Bitcoin sentiment turned sharply bullish after the price moved back above $70,000, but another long term chart shows past cycle bottoms formed only after much deeper declines. Together, the two signals point to rising optimism in the short term while keeping focus on the risk of a larger pullback.
Bitcoin sentiment enters FOMO zone as price retakes $70K
Santiment said Bitcoin sentiment moved back into “FOMO territory” after BTC climbed above $70,000 on Tuesday. The chart shows a rise in positive commentary across X, Reddit, Telegram, and other crypto discussions, while the positive to negative sentiment ratio pushed above the marked crowd greed threshold. At the same time, the chart labels this move as the third highest bullish bias reading of March, which suggests traders turned more optimistic as price broke through the $70K resistance area.
Bitcoin FOMO Territory.

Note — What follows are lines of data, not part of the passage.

formula & symmetry & system & method & remark & result & expt. \\
\hline
tin zinc sulfide (SnZnS$_2$) & Pm, no. 6 & - & DFT-LDA & - & frequency of the lowest Γ-point optical mode (negative values denote imaginary frequencies) 57.26 1/cm & - \\
titania-II & Pbcn, no. 60 & +1.6% uniaxial deformation along [001], cell otherwise fixed & Buckingham (force field) & - & frequency of the lowest Γ-point optical mode (negative values denote imaginary frequencies) 223.8 1/cm & - \\
CuAu-ordered Ga$_2$SbAs & P$\bar{4}$m2, no. 115 & +0.75% (100) biaxial strain & r2SCAN meta-GGA & - & frequency of the lowest Γ-point optical mode (negative values denote imaginary frequencies) 68.08 1/cm & - \\
intermetallic Ag$_6$InSn & P4/mmm, no. 123 & - & PET-OMAD-S (machine-learned potential) & - & frequency of the lowest Γ-point optical mode (negative values denote imaginary frequencies) 65.99 1/cm & - \\
B$_2$NP & P3m1, no. 156 & - & DFT (PBEsol) & - & frequency of the lowest Γ-point optical mode (negative values denote imaginary frequencies) 266.3 1/cm & - \\
Ba2FeVO6 & P4/mmm & - & CHGNet 0.3.0 (machine-learned potential) & - & frequency of the lowest Γ-point optical mode (negative values denote imaginary frequencies) -272.4 1/cm & - \\
alpha-quartz SiO2 & P3221 & - & DFT (PBEsol) & - & frequency of the lowest Γ-point optical mode (negative values denote imaginary frequencies) 121.4 1/cm; average high-frequency dielectric constant 2.481 & electronic permittivity 2.4 (α-quartz) \\
Si$_2$CGe & P3m1, no. 156 & - & r2SCAN meta-GGA & - & frequency of the lowest Γ-point optical mode (negative values denote imaginary frequencies) 117.6 1/cm & - \\
intermetallic MnPt$_2$Co & P3m1, no. 156 & - & PET-OMat-S (machine-learned potential) & not the ground state & frequency of the lowest Γ-point optical mode (negative values denote imaginary frequencies) 42.14 1/cm & - \\
intermetallic TiCuAl$_4$ & Cmme, no. 67 & - & PET-MAD-S 1.6 (machine-learned potential) & - & frequency of the lowest Γ-point optical mode (negative values denote imaginary frequencies) 55.47 1/cm & - \\
gallium aluminum antimonide (GaAlSb$_2$) & R3m, no. 160 & -0.75% [0001] uniaxial strain & DFT (PBEsol) & - & frequency of the lowest Γ-point optical mode (negative values denote imaginary frequencies) 42.81 1/cm & - \\
FeSeS & Pmn2$_1$, no. 31 & (100)-plane biaxial strain: +2.4%, cell clamped out of plane & DFT (PBEsol) & - & frequency of the lowest Γ-point optical mode (negative values denote imaginary frequencies) 157.2 1/cm & - \\
BaSrTi2O6 & R3m & -1% biaxial strain in the (0001) plane & DFT (PBEsol) & - & frequency of the lowest Γ-point optical mode (negative values denote imaginary frequencies) 87.57 1/cm; average high-frequency dielectric constant 6.282; n$_{avg}$ (long-wavelength limit, mean over directions) 2.506 & Ba0.5Sr0.5TiO3 (alloy, Pm-3m): electronic permittivity 5.48 (298 K, square of refractive index, film deposited at 50% OMR, refractive index squared), refractive index 2.37 (film, at 600 nm, 298 K) \\
cadmium mercury sulfide (CdHg$_4$S$_5$) & R3m, no. 160 & - & PET-MAD-S 1.6+D3(BJ) (machine-learned potential) & - & frequency of the lowest Γ-point optical mode (negative values denote imaginary frequencies) 15.75 1/cm & - \\
In$_2$SbAs & P$\bar{4}$m2, no. 115 & -1.5% [001] uniaxial strain & MACE-MPA-0 (machine-learned potential) & - & frequency of the lowest Γ-point optical mode (negative values denote imaginary frequencies) 40.74 1/cm & - \\
niobium vanadium oxide (NbV$_3$O$_8$) & Immm, no. 71 & - & PET-OMat-S (machine-learned potential) & - & frequency of the lowest Γ-point optical mode (negative values denote imaginary frequencies) -92.98 1/cm & - \\
ScInN2 & P4/mmm & +1.5% uniaxial strain along [001] & PET-OMat-S+D3(BJ) (machine-learned potential) & - & frequency of the lowest Γ-point optical mode (negative values denote imaginary frequencies) 155.9 1/cm & - \\
zirconium mononitride & P6$_3$/mmc, no. 194 & (0001)-plane biaxial strain: +1.6%, cell clamped out of plane & r2SCAN meta-GGA & - & frequency of the lowest Γ-point optical mode (negative values denote imaginary frequencies) 163.3 1/cm & - \\
silver zirconium sulfide (AgZrS$_2$) & R3m, no. 160 & in the LiZrS$_2$ lattice & PET-OMat-S (machine-learned potential) & - & frequency of the lowest Γ-point optical mode (negative values denote imaginary frequencies) 67.34 1/cm & - \\
Ga$_4$As$_3$Sb & Amm2, no. 38 & - & WC & - & frequency of the lowest Γ-point optical mode (negative values denote imaginary frequencies) 46.93 1/cm & - \\
lithium niobite & P6$_3$/mmc, no. 194 & (0001)-plane biaxial strain: +1%, cell clamped out of plane & DFT (PBE) & - & frequency of the lowest Γ-point optical mode (negative values denote imaginary frequencies) 62.05 1/cm; average high-frequency dielectric constant 8.760; n$_{avg}$ (long-wavelength limit, mean over directions) 2.960 & - \\
Al$_4$SeS$_3$ & P3m1, no. 156 & - & PET-OMAD-S+D3(BJ) (machine-learned potential) & - & frequency of the lowest Γ-point optical mode (negative values denote imaginary frequencies) -46.45 1/cm & - \\
Al3PAs2 & Imm2 & at 3 GPa & GFN1-xTB (tight binding) & - & frequency of the lowest Γ-point optical mode (negative values denote imaginary frequencies) 59.99 1/cm & - \\
Cd$_2$SSe & P3m1, no. 156 & +1.5% [0001] uniaxial strain & DFT (PBE) & - & frequency of the lowest Γ-point optical mode (negative values denote imaginary frequencies) 37.55 1/cm & - \\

Source: Santiment / X
According to the image, Bitcoin traded in a range of roughly $64,400 to $74,700 between Feb. 28 and March 10, while sentiment swings closely tracked price shifts. When the sentiment ratio moved above the red dashed line, Santiment marked that area as a “FOMO Zone,” meaning crowd optimism had become elevated. In contrast, readings below the lower dashed line were labeled a “FUD Zone,” which pointed to periods of heavier fear. Here, the latest move stands out because optimism rose just as BTC reclaimed the $70K level and briefly challenged the low $72,000 area.
Santiment linked the mood shift to market reaction around Trump’s comments that the war could end soon, along with easing oil prices. That combination appears to have improved risk appetite in crypto discussions. However, the chart also shows that strong bullish sentiment has often appeared near short term price peaks earlier in the month. So while the break above $70,000 improved market mood, the sharp return of crowd optimism may also signal rising speculative behavior rather than a stable trend confirmation alone.

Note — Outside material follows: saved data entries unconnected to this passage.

* Si(100)-(2×1) passivated with one F per dimer atom (two per dimer), etch step (*Si)2(*SiF)Si• + IF5(g) → (*Si)2(*SiF)SiF + IF4(g) (the dangling bond taking F from IF5), 1.18 nm^2 surface supercell: rev-vdW-DF2//r2SCAN+rVV10 (remark: not checked against measurements) adsorption energy before reaction (negative if bound) -0.46 eV, reaction energy (from the separated reactants to the separated products) -1.87 eV, reaction energy (from the separated reactants to the adsorbed products, before desorption) -1.97 eV, desorption energy of the gaseous product 0.10 eV
* (101)-oriented α-cristobalite SiO2 with 4.9 single surface silanol groups per square nanometer, etch step (*O)GeF3 + HCl(g) → *OH + GeClF3(g) (HCl breaking the last Ge-O back bond; once the site has reacted with 2 HF; Ge in place of the reacting Si atom; the site also has a dative bond to *OH), supercell cross-section 1.63 nm²: HSE06-D3(BJ)//r2SCAN+rVV10 with a CCSD(T) cluster correction (remark: not checked against measurements) adsorption energy before reaction (negative if bound) -0.39 eV, reaction energy (from the separated reactants to the separated products) 0.00 eV, reaction energy (from the separated reactants to the adsorbed products, before desorption) -0.50 eV
* MgF2(110) facet, ligand transfer F* + Hacac → acac* + HF, which hands acac to a top Mg atom (originally bonded to 5 F), 1.58 nm^2 surface supercell: HSE06-D3(BJ)//r2SCAN+rVV10 (remark: not checked against measurements) adsorption energy before reaction (negative if bound) -1.81 eV, reaction energy (from the separated reactants to the adsorbed products, before desorption) 0.09 eV, reaction energy (from the separated reactants to the separated products, in the surface's lowest form found) -0.45 eV
* amorphous InGaZnO4 with 6.9 OH per nm², reaction O-H* + ZnEt2 → O-ZnEt* + C2H6 (first ligand exchange), 1.16 nm² cell: ωB97M-V//r2SCAN+rVV10 (remark: not checked against measurements; one patch of a glass that a learned potential made) adsorption energy before reaction (negative if bound) -1.27 eV, reaction energy (from the separated reactants to the separated products) -1.44 eV, reaction energy (from the separated reactants to the separated products, at the best site found) -1.68 eV, reaction energy (from the separated reactants to the adsorbed products, before desorption) -1.81 eV, desorption energy of the gaseous product 0.38 eV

Calculated properties

Crystal; Symmetry; System; Theory; Remark; Result; observed
orthorhombic Bi₃La₄Pt₄Sb; Imm2, #44; -; HSE; -; volume per atom 26.2 A^3/atom; -
Sr4SbAs; Cmcm; -; GGA-PBEsol; -; "vt (polycrystal) 2.221 km/s; Debye temperature from elastic constants 225.9 K"; -
rhombohedral Cu₃Hg₂S₅; R3m, #160; -; PET-OMat-S (machine-learned potential); -; "second-order elastic constant C44 11.65 GPa; Hill-averaged Poisson ratio 0.402; aggregate compressional wave velocity VP 3.760 km/s; vt (polycrystal) 1.524 km/s; Debye temperature from elastic constants 186.9 K"; -
trigonal Ga₃In₃N₈Sc₂; P3m1, #156; -; DSH; -; calculated band gap 1.85 eV; -
monoclinic sodium triniobate; C2/c, #15; -; GGA-PBEsol; -; Debye temperature from elastic constants 474.8 K; -
monoclinic CsHg₂RbS₄Tl₂; P2, #3; (001) plane strained biaxially by +1%; PET-OMat-S (machine-learned potential); -; volume per atom 39.4 A^3/atom; -
tetragonal AlFeMnMo; P4mm, #99; biaxially strained by +3.6% in the (100) plane, cell otherwise fixed; HSE; without LO-TO splitting; highest-frequency Γ mode without LO–TO splitting 341 1/cm; -
trigonal LaLuO₆Y₂; P3m1, #156; (0001) plane strained biaxially by -1%; r²SCAN; without LO-TO splitting; highest-frequency Γ mode without LO–TO splitting 552 1/cm; -
tetragonal AlKO₄Si; I-4, #82; -; r²SCAN+D4; without LO-TO splitting; highest-frequency Γ mode without LO–TO splitting 1031 1/cm; -
tetragonal AgCaCuSi₂; I-4m2, #119; pressure: 4.5 GPa; HSE; -; lowest ω_opt(Γ) (< 0 if imaginary) 116.6 1/cm; -
rhombohedral Pd₃Pt₅; R-3m, #166; -; GGA-PBEsol; -; "lowest ω_opt(Γ) (< 0 if imaginary) 98.03 1/cm; phonon resistivity ρph perpendicular to c at T = 300 K 9.566 micro-ohm cm; c-axis electron-phonon resistivity at 300 K 9.938 micro-ohm cm; λe-ph 0.404; 300 K electron mean free path 5.783 nm"; -
trigonal Cd₂MgS₂Te; P3m1, #156; biaxially strained by +4.5% in the (0001) plane, cell otherwise fixed; GGA-PBEsol; -; calculated band gap 0.25 eV; -
ilmenite-type LiNbO3; R-3; -; DFT-LDA; -; calculated lowest direct bandgap 4.039 eV; LiNbO3 (R3c): smallest direct gap 4.0 eV (single crystal, 298 K, direct transition)
orthorhombic indium(III) arsenate; Cmcm, #63; -; optB88-vdW; -; calculated band gap 1.38 eV; -
orthorhombic AgGeY₂; Amm2, #38; -; GGA-PBEsol; -; bulk modulus K 78 GPa; -
MoCoAl5; P4/mmm; -; HSE; -; net spin moment 0.12 μB/atom; -
CuAu-ordered CuInS2; P-4m2; -0.5% biaxial strain in the (001) plane; DFT-LDA; -; "strain energy per atom 0.273 meV/atom; mean in-plane stress (negative in compression) -0.431 GPa"; -
trigonal CGe₆Si; P3m1, #156; -; DFT-LDA; -; volume per atom 18.9 A^3/atom; -
MgZnO2; P-4m2; +1% biaxial strain in the (001) plane; vdW-DF-C09; -; volume per atom 12.1 A^3/atom; -
monoclinic CoFe₂Ni₃Pt₆; C2/m, #12; -; HSE; -; formation energy from the elements -0.50 eV atom⁻¹; -
tetragonal Mo₄NbTaW₂; P4/mmm, #123; -; GGA-PBEsol; -; formation energy from the elements -0.12 eV atom⁻¹; -
monoclinic CdI₆Sr₂; C2/m, #12; -; vdW-DF3-opt1; -; formation energy from the elements -1.66 eV atom⁻¹; -
tetragonal CGa₂O; P-4m2, #115; -; AFQMC; -; atomization energy per atom 4.784 eV atom⁻¹; -
Sn3O2I2; C2/m; -; rVV10; -; volume per atom 27.7 A^3/atom; -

Bitcoin 200 week EMA signals potential historical downside ranges
Meanwhile, a long term Bitcoin chart shared by analyst TedPillows highlights how previous market bottoms formed below the 200 week exponential moving average. The chart shows that during the 2018 bear market, Bitcoin reached a bottom roughly 24 percent below the 200W EMA. Later, during the 2022 cycle low, the price dropped even further, reaching about 40 percent below the same long term indicator.
Bitcoin 200 Week EMA Cycles. Source: TedPillows
The 200 week EMA has historically acted as a key support level across Bitcoin market cycles. In earlier downturns, price first moved toward the indicator and later dipped below it before the market established a long term bottom. The chart marks these moments with highlighted circles, showing how price briefly broke beneath the moving average before eventually recovering and starting a new upward trend.

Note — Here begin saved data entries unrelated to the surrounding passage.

DFT results

formula; symmetry; case; method; remark; result; experiment
ZrTa7; P4/mmm; -; PET-OMat-S (machine-learned potential); -; "modulus of rigidity (Hill average) 27.71 GPa; VRH Young's modulus 78.65 GPa; elastic tensor component C11 203.9 GPa; elastic tensor component C12 142.0 GPa; elastic tensor component C13 144.4 GPa; elastic tensor component C33 187.1 GPa"; -
Hf2Ti2O; P4/mmm; -; LAK; -; N(E) within ~0.2 eV of E_F 0.623 states/eV per atom; -
tetragonal Ta2Ge; I4/mcm, tetragonal; cell parameters taken from Hf2Ge; DFT (r2SCAN); -; "mean nearest-neighbour distance 2.749 Å; average Ta-site bond length (15 nearest neighbors) 3.205 Å"; -
Sn6As5P; Cm; -; r²SCAN+rVV10; -; computed E_gap 0.29 eV; -
WNi4Cu; F-43m; -; WC; doubtful: it includes the strain energy of another functional's geometry; E_form 0.03 eV/atom; -
orthorhombic Sr2CdO3; Imm2, orthorhombic; ε_biax = +0.8% in the (001) plane; AM05; -; "E_strained − E_unstrained 1.208 meV atom⁻¹; mean in-plane stress (negative in compression) 1.504 GPa"; -
trigonal La2ZrN3; P-3m1, trigonal; -; DFT-PBEsol; -; computed E_gap 0.00 eV; -
cubic BaSnO3; Pm-3m; -; optB86b-vdW; -; volume 14.3 Å³ per atom; volume 13.87 Å³/atom (diffraction)
tetragonal Cd2GeSe4; I-4, tetragonal; -; DFT (r2SCAN); -; hole conductivity effective mass (directional harmonic mean) 0.349 mₑ; -
hexagonal AgCuNi2O4; P-6m2, hexagonal; -; hybrid DFT (HSE06); -; "N(E) within ~0.2 eV of E_F 0.271 states/eV per atom; spin polarization near E_F 100 %; maximum local spin moment 1.311 Bohr magnetons"; -
trigonal Pt2SSe2Te; P3m1, trigonal; -; r²SCAN+rVV10; -; E_form -0.41 eV/atom; -
LaScSbTe; R3m; -; DFT-PBEsol; -; E_form -1.27 eV/atom; -
orthorhombic BeZn4SeTe4; Imm2, orthorhombic; ε_biax = +0.5% in the (100) plane; DFT (r2SCAN); -; static dielectric constant ε_0 10.1; -
orthorhombic CaMgSi3; Pmn21, orthorhombic; -; DFT (LDA); doubtful: it includes the strain energy of another functional's geometry; E_form -0.12 eV/atom; -
tetragonal SrLiSF; P4/nmm, tetragonal; -; r²SCAN+SOC; -; volume 17.5 Å³ per atom; -
rhombohedral Sc4PdNi2Cu; R-3m, rhombohedral; [0001]–[1-100] shear strain: +3%; DFT (r2SCAN); without LO-TO splitting; highest Γ-point phonon frequency 269 cm^-1; -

| Crystal | Space group | Functional | Result |
|---|---|---|---|
| TiNb14Al | P4/mmm | r2SCAN meta-GGA | Ti 3d partial density of states at the Fermi level per eV per Ti atom 1.60; Nb 4d partial density of states at the Fermi level per eV per Nb atom 1.14; Al 3p partial density of states at the Fermi level per eV per Al atom 0.36 |
| KUSi2O7 | P4/mbm | HSE06 hybrid DFT | maximum magnitude of the atomic-sphere moment μ(U) 0.87 Bohr magnetons |
| Pt5Cu4Ga | No. 123 | r2SCAN meta-GGA | density of states at the Fermi energy 0.47 per eV per atom |
| NaTlGa2Te4 | No. 97 | r2SCAN+rVV10 shifted to the HSE06 gap | refractive index for 589 nm light polarised normal to the c axis 3.83; nc(589 nm) 4.08 |
| Li5RhO4 | No. 10 | r2SCAN meta-GGA | nearest-neighbour Li–O distance 1.84 Å; nearest-neighbour Rh–O distance 2.10 Å |
| NaPtI4 | No. 12 | HSE06 hybrid DFT | calculated min. direct gap 0.85 eV |
| Au5Ga4 | I4/m | r2SCAN meta-GGA | Au 5d partial density of states at the Fermi level per eV per Au atom 0.090; Ga 4s partial density of states at the Fermi level per eV per Ga atom 0.10; Ga 4p partial density of states at the Fermi level per eV per Ga atom 0.41 |
| Ni3ZnC | No. 221 | r2SCAN meta-GGA | lightness in the CIE L*a*b* color space 75; CIELAB a* -2; CIELAB yellow-blue coordinate b* 8; metric chroma C*ab 8 |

According to the analysis, if similar historical patterns repeat, deeper corrections below the 200W EMA could signal areas where long term bottoms previously formed. In earlier cycles, Bitcoin did not simply touch the indicator but moved significantly below it before stabilizing. Because of that, the chart suggests traders continue watching the relationship between price and the 200 week EMA as a reference point for broader market structure.